To include all required environmental variables and the path to the BEAST executable run the modules load command (the modules utility is discussed in detail above):

module load beast/2.1.2

Next, a SLURM Pro batch script must be created to run your job. The first script below shows a serial run that uses the textRNA.xml XML input file.

#!/bin/bash
#SBATCH --partition production
#SBATCH --job-name BEAST_Serial
#SBATCH --nodes=1
#SBATCH --ntasks=1
#SBATCH --mem=2880

# Find out name of master execution host (compute node)
echo -n ">>>> SLURM Master compute node is: "
hostname

# You must explicitly change to the working directory in SLURM
cd $SLURM_SUBMIT_DIR

# Point to the execution directory to run
echo ">>>> Begin BEAST Serial Run ..."
beast -m 2880 -seed 666 ./testRNA.xml > beast_ser.out 2>&1
echo ">>>> End   BEAST Serial Run ..."

This script can be dropped into a file (say 'beast_serial.job) on ANDY or PENZIAS and run with:

qsub beast_serial.job

This case should take less fifteen minutes to run and will produce SLURM output and error files beginning with the job name 'BEAST_serial', as well files specific to BEAST. The primary BEAST application output will be written into the user-specified file at the end of the BEAST command line after the greater-than sign. Here it is named 'beast_ser.out'. The expression '2>&1' combines Unix standard output from the program with Unix standard error. Users should always explicitly specify the name of the application's output file in this way to ensure that it is written directly into the user's working directory which has much more disk space than the SLURM spool directory on /var.

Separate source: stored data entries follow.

triclinic C₁₀H₉ClN₂O [P1̄, #2] was studied in r²SCAN+rVV10, where its effective mass of electrons at an angle of 7° to [11̄0] equals 1.7 m₀, its effective mass of electrons at an angle of 6° to [110] equals 3.8 m₀ and its electron effective mass at 3° from c* equals 15 m₀.
Within r²SCAN + spin-orbit coupling, SrGeO3 [R-3] is found to have a r2SCAN gap with SOC of 4.26 eV. Experimentally, SrGeO3 (cubic perovskite, Pm-3m) has a band gap of 2.7 eV.
Within r²SCAN + spin-orbit coupling, cubic Cr₄ZnCuSe₈ [F4̄3m, #216] is found to have a magnetization due to electron spin of 0.46 T.
Ta5Rh [P4/mmm] was studied in r²SCAN, where its incompressibility equals 221 GPa.
Within HSE06, hexagonal Pu₃Br₃F₅ [P6̄2m, #189] is found to have a calculated energy gap of 0.0 eV.
Within r²SCAN, orthorhombic InPt₃Mg₂Y₃ [Amm2, #38] is found to have a size of the In NMR quadrupolar coupling CQ of 63.5 MHz and a highest NQR transition frequency for In of 10.5 MHz.
monoclinic Rh₅Co [P2/m, #10] was studied in r²SCAN, where its Vzz(Co) equals -3.46 ×10²¹ V/m², its Co quadrupolar asymmetry parameter ηQ equals 0.39, its size of the Co NMR quadrupolar coupling CQ equals 35.2 MHz and its highest NQR transition frequency for Co equals 7.42 MHz.
Within r²SCAN+rVV10, Y8SiBi3Te4 [R-3m] is found to have an interband imaginary permittivity ε″ at 0.5 eV of 1.7, an interband imaginary permittivity ε″ at 0.75 eV of 2.0, an interband imaginary permittivity ε″ at 1 eV of 1.5, an interband imaginary permittivity ε″ at 1.25 eV of 2.3, an interband imaginary permittivity ε″ at 1.5 eV of 5.1 and an interband imaginary permittivity ε″ at 2 eV of 9.0.
monoclinic AmSbO₄ [P2₁/c, #14] was studied in r²SCAN, where its energy above the ground-state hull equals 0.0 meV per atom, its cohesive energy (E_coh) equals 5.05 eV/atom, its theoretical density equals 8.99 g/cm3 and its SOC-corrected formation energy equals -2.361 eV/atom.
Within r²SCAN + spin-orbit coupling, monoclinic C₅H₇Cl₃N₂O [P2₁/c, #14] is found to have a hole-band spin splitting of 0.00 meV, a linear-in-k valence-band spin-splitting parameter of 0.00 eV Å, a spin-orbit-induced spin splitting in the conduction band of 0.00 meV and a coefficient α of the linear-in-k spin splitting in the conduction band of 0.00 eV Å.
Within r²SCAN+U, rhombohedral NpNa₃Cl₆ [R3̄, #148] is found to have an energy above the ground-state hull of 39 meV per atom and a theoretical density of 3.09 g/cm3.
orthorhombic ZrInMnSe₃ [Cmcm, #63] was studied in r²SCAN, where its incompressibility equals 33 GPa.
Within r²SCAN, monoclinic CdAc₂K₃O₆ [C2/m, #12] is found to have a minimum cadmium–oxygen bond distance d_min of 2.31 angstrom, a minimum actinium–oxygen bond distance d_min of 2.42 angstrom and a minimum potassium–oxygen bond distance d_min of 2.75 angstrom.
Within r²SCAN, orthorhombic TlVO₉S₂ [P2₁2₁2₁, #19] is found to have an average Bader charge of Tl of 0.91 e, an average Bader charge of V of 2.35 e, an average Bader charge of S of 4.07 e and an average Bader charge of O of -1.27 e.
C14H12N2NiO2 [P21/c] was studied in r²SCAN+rVV10, where its mean atomic volume equals 9 Å³/atom.
The 193Ir Mössbauer parameters of tetragonal Ir₃Ni₅ [P4/mmm, #123] was studied in r²SCAN, where its average Mössbauer isomer shift (IS) referenced to iridium metal equals 0.34 mm/s.
monoclinic HfPdTe₂ [P2₁/c, #14] was studied in r²SCAN+rVV10, where its minimum palladium–tellurium bond distance d_min equals 2.67 angstrom and its minimum palladium–hafnium bond distance d_min equals 2.79 angstrom.
La5GaSe8 [I-4] was studied in r²SCAN+rVV10, where its average volume of lanthanum atoms by Bader partitioning equals 21.4 Å^3, its average volume of gallium atoms by Bader partitioning equals 21.2 Å^3 and its average volume of selenium atoms by Bader partitioning equals 30.5 Å^3.
Within r²SCAN, Ca6Al7O16F [I-42d] is found to have a ΔEf of -3.4 eV/atom.
Within r²SCAN, monoclinic IrNbTi₄ [C2/m, #12] is found to have a C44 of 66.2 GPa, a C55 of 55.1 GPa, a C66 of 62.5 GPa, a C15 of 3.6 GPa, a C25 of 1.9 GPa and a C35 of -3.1 GPa.
Within r²SCAN+rVV10 shifted to the HSE06 gap, monoclinic C₄H₁₂Br₄PtS₂ [P2₁/c, #14] is found to have a direct optical absorption onset E_onset at 1 μm⁻¹ of 2.94 eV, a calculated excess of the optical onset over the energy gap of 0.15 eV, a direct optical absorption onset E_onset at 10 μm⁻¹ of 3.08 eV, a direct optical absorption coefficient α at λ = 589 nm of 0.00 per μm and a theoretical maximum power conversion efficiency of a 0.5 μm thick solar cell from direct absorption of 5.1 %.
Within r²SCAN, monoclinic MoInO₄F [C2/m, #12] is found to have an energy separation ΔE to the next valence band of 0.02 eV.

Details on the meaning of the SLURM script are covered above in the SLURM section of the Wiki. The most important lines are the '#SBATCH --nodes=1 ntasks=1 mem=2880'. The first instructs SLURM to select 1 resource 'chunk' with 1 processor (core) and 2,880 MBs of memory for the job. The second line instructs SLURM to place this job wherever the least loaded compute node resources are found (freely). The master compute node that SLURM finally selects to run your job will be printed in the SLURM output file by the 'hostname' command.

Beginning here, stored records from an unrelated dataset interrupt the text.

Simulation summary

| formula | symmetry | case | method | remark | result | experiment |
|---|---|---|---|---|---|---|
| LaIrSn3(100) | I4mm | film thickness 7.1 Å | HSE | - | electronic density of states near the Fermi level (within about 0.2 eV) 0.379 states/eV per atom | - |
| ScGe2 (scandium digermanide) | Cmcm | (001) slab, film thickness 7.6 Å | HISS | - | electronic density of states near the Fermi level (within about 0.2 eV) 0.391 states/eV per atom | - |
| Mo3Ag | Cmmm | (010) surface, 4.3 Å film | HSE | - | electronic density of states near the Fermi level (within about 0.2 eV) 0.594 states/eV per atom | - |
| Au4Cu3(100) | I4/mmm | film thickness 7.3 Å | r²SCAN | - | electronic density of states near the Fermi level (within about 0.2 eV) 0.294 states/eV per atom | - |
| MnNiGe | Pnma | (001) surface, 7.0 Å film | r²SCAN | - | electronic density of states near the Fermi level (within about 0.2 eV) 0.652 states/eV per atom; spin polarization around the Fermi energy -29.01 %; highest spin moment of any atom 4.091 μB | - |
| delta′-dititanium nitride(101) | - | film thickness 11.2 Å | HSE | - | electronic density of states near the Fermi level (within about 0.2 eV) 0.450 states/eV per atom | - |
| Rh5Cu | P4/mmm | - | HSEsol | - | electronic density of states near the Fermi level (within about 0.2 eV) 0.887 states/eV per atom | - |
| Mg6RhAg(100) | I4/mmm | film thickness 9.1 Å | HSE | - | electronic density of states near the Fermi level (within about 0.2 eV) 0.399 states/eV per atom | - |
| Mg2LaPt2 | I4/mmm | (100) surface, 10.2 Å film | r2SCAN+SOC | doubtful | electronic density of states near the Fermi level (within about 0.2 eV) 0.368 states/eV per atom | - |
| MnAu8Cu2(110) | C2/m | film thickness 7.7 Å | AM05 | - | electronic density of states near the Fermi level (within about 0.2 eV) 0.360 states/eV per atom; spin polarization around the Fermi energy -12.23 %; highest spin moment of any atom 4.078 μB | - |
| CrP (chromium(III) phosphide) | - | (100) surface slab, thickness ≈ 9 Å, Mo substituted for the outermost Cr | GGA-PBEsol | - | electronic density of states near the Fermi level (within about 0.2 eV) 0.909 states/eV per atom | - |
| RhPdZnGa(110) | P4mm | film thickness 10.7 Å | r²SCAN | - | electronic density of states near the Fermi level (within about 0.2 eV) 0.311 states/eV per atom | - |
| Ge3Te4 | C2/m | - | r2SCAN+SOC | - | electronic density of states near the Fermi level (within about 0.2 eV) 0.384 states/eV per atom | - |
| RuCo3(11-20) | P-6m2 | film thickness 5.1 Å | HISS | - | electronic density of states near the Fermi level (within about 0.2 eV) 0.216 states/eV per atom; spin polarization around the Fermi energy -9.95 %; highest spin moment of any atom 2.085 μB | - |
| ScGe3(001) | Cmcm | film thickness 5.7 Å | DFT-LDA | doubtful | electronic density of states near the Fermi level (within about 0.2 eV) 0.635 states/eV per atom | - |
| Zr2VTe6 | C2/m | sheet, 2 layers | rVV10 | - | electronic density of states near the Fermi level (within about 0.2 eV) 0.607 states/eV per atom; spin polarization around the Fermi energy 66.09 %; highest spin moment of any atom 1.601 μB | - |
| Pt5Cu6Zn | Immm | (001) surface, 17.1 Å film | r²SCAN | - | electronic density of states near the Fermi level (within about 0.2 eV) 0.460 states/eV per atom | - |
| Sc2Au2Zn3 | - | (100) surface slab, thickness t ≈ 9 Å (ordered-cell indices), Ag substitution at the outermost Au sites | GGA-PBEsol | - | electronic density of states near the Fermi level (within about 0.2 eV) 0.843 states/eV per atom | - |
| Ti5V3C2N2(010) | Cm | film thickness 10.2 Å | DFT-LDA | - | electronic density of states near the Fermi level (within about 0.2 eV) 0.807 states/eV per atom; spin polarization around the Fermi energy 7.47 % | - |
| TaPt | P4/mmm | (110) surface, 9.9 Å film | DFT-LDA | - | electronic density of states near the Fermi level (within about 0.2 eV) 0.817 states/eV per atom | - |
| Sc3CuO | Cmcm | - | r²SCAN | - | electronic density of states near the Fermi level (within about 0.2 eV) 0.833 states/eV per atom | - |
| NbW2Mo8 | C2/m | (100) surface, 11.2 Å film | GGA-PBEsol | - | electronic density of states near the Fermi level (within about 0.2 eV) 0.791 states/eV per atom | - |
| CoNi3 | R-3m | - | PBEsol+SOC | - | electronic density of states near the Fermi level (within about 0.2 eV) 1.232 states/eV per atom; highest spin moment of any atom 1.649 μB; maximum absolute local orbital moment 0.068 μB | CoNi3 (Fm-3m): ordered moment = 1.9 μB (for Co, neutron diffraction) |
| TiTaMoAl | P4mm | (110) surface, 4.6 Å film | r2SCAN+SOC | - | electronic density of states near the Fermi level (within about 0.2 eV) 1.001 states/eV per atom | - |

The HPC Center staff has made two changes to the memory constraints in operation for ALL the BEAST distributed programs (see list below). First, the default minimum memory size has been set up from 64 MBs to 256 MBs. Second, a maximum memory control option has been added to all the programs. It is not required and if NOT used, programs will use the historical default for Linux jobs which is 1024 MBs (i.e. 1 GBs). If this option is used, it must be the FIRST option included on the execution line in your script and should take the form:

-m XXXXX

where the value 'XXXX' is the new user-selected maximum memory setting in MBytes. So, the option used in the script above:

-m 2880

would bump up the memory maximum for the 'beast' program to 2,880 MBytes. Notice that this matches the amount requested per 'chunk' in the SLURM '-l select' line above. You should not ask for more memory that you have requested through SLURM.

You may wish to request more memory than the per cpu (core) defaults on a system. This can be accomplished by asking for more cores per SLURM 'chunk' than you are going to use, but using ALL of the memory SLURM allocates to the multiple cores. For instance, a '-l select' line of:

#SBATCH --nodes=1 ntasks=4 mem=11520

requests 4 cpus (cores) and 11,520 MBs of memory. You could make this request of SLURM and then leave the extra cores unused while asking for the all of the memory allocated with a 'beast' execution line of:

beast -m 11520 -seed 666 ./testRNA.xml

This provides 4 times the single-core quantity of memory for your 'beast' run by allocating but not using the 4 SLURM cores requested the '-l select' statement. The non_GPU version of 'beast' is serial in the sense that it uses only one CPU core to control the GPU. This memory ceiling management option and technique can be used with any of the programs distributed with BEAST. Another such distributed program would be 'treeannotator' for instance.

Remember that ANDY has 2880 MBs of available memory per core (2.880 GBs). Penzias has 3686 MBs of available memory per core.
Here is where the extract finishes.